Afghanistan’s spy agency has confirmed that Taliban leader Mullah Akhtar Mansour has been killed, after the US targeted him in a drone strike.
The drone targeted his vehicle in a remote area of south-west Pakistan, near the Afghan border, on Saturday.
US Secretary of State John Kerry said Mansour had posed “a continuing, imminent threat to US personnel”.
Mansour assumed the leadership in July 2015, replacing Taliban founder and spiritual head Mullah Mohammad Omar.
The Afghan National Security Directorate (NDS) said on Sunday that Mansour had been killed in the Dalbandi area of Balochistan province – the first official confirmation of the killing of the Taliban leader.
Afghan Chief Executive Abdullah Abdullah and defence ministry spokesman Daulat Waziri also said that Mansour had been killed.
Pakistan’s government said on Sunday the drone strike was a violation of its sovereignty.
The passenger thought to be Mansour had a passport under the name Wali Muhammad and was returning from Iran, it said. He had yet to be formally identified, Pakistan said.

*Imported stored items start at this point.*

First-principles data

## La2PtRhP2 (space group P-6m2)
HSE06 results
remark: doubtful: it includes the strain energy of another functional's geometry
formation energy from the elements: -1.54 eV/atom

## CaZnRuSi2 (space group I-4m2)
rSCAN results
remark: doubtful: it includes the strain energy of another functional's geometry
formation energy from the elements: -0.48 eV/atom

## Pd2CuZn6 (space group P-62m)
PBEsol results
formation energy from the elements: -0.26 eV/atom

## GaAl3PAs3 (space group Pm)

- Long seen as acting head of the Taliban, and close to its founder Mullah Omar
- Born in the 1960s, in Kandahar province, where he later served as shadow governor after the Taliban’s fall
- Was civil aviation minister during the Taliban’s rule in Afghanistan
- Had an active role in drug trafficking, according to the UN
- Has clashed with Abdul Qayum Zakir, a senior military commander, amid a power struggle and differences over negotiations with the Afghan government
- A man claiming to be Mansour met former Afghan President Hamid Karzai for peace talks in 2010 – but it later emerged he was an imposter
The Pentagon announced on Saturday that an operation had taken place near the town of Ahmad Wal at around 15:00 (10:00 GMT) and had been authorised by President Barack Obama.
It said the strike had “probably” killed Mansour and an armed male combatant travelling with him.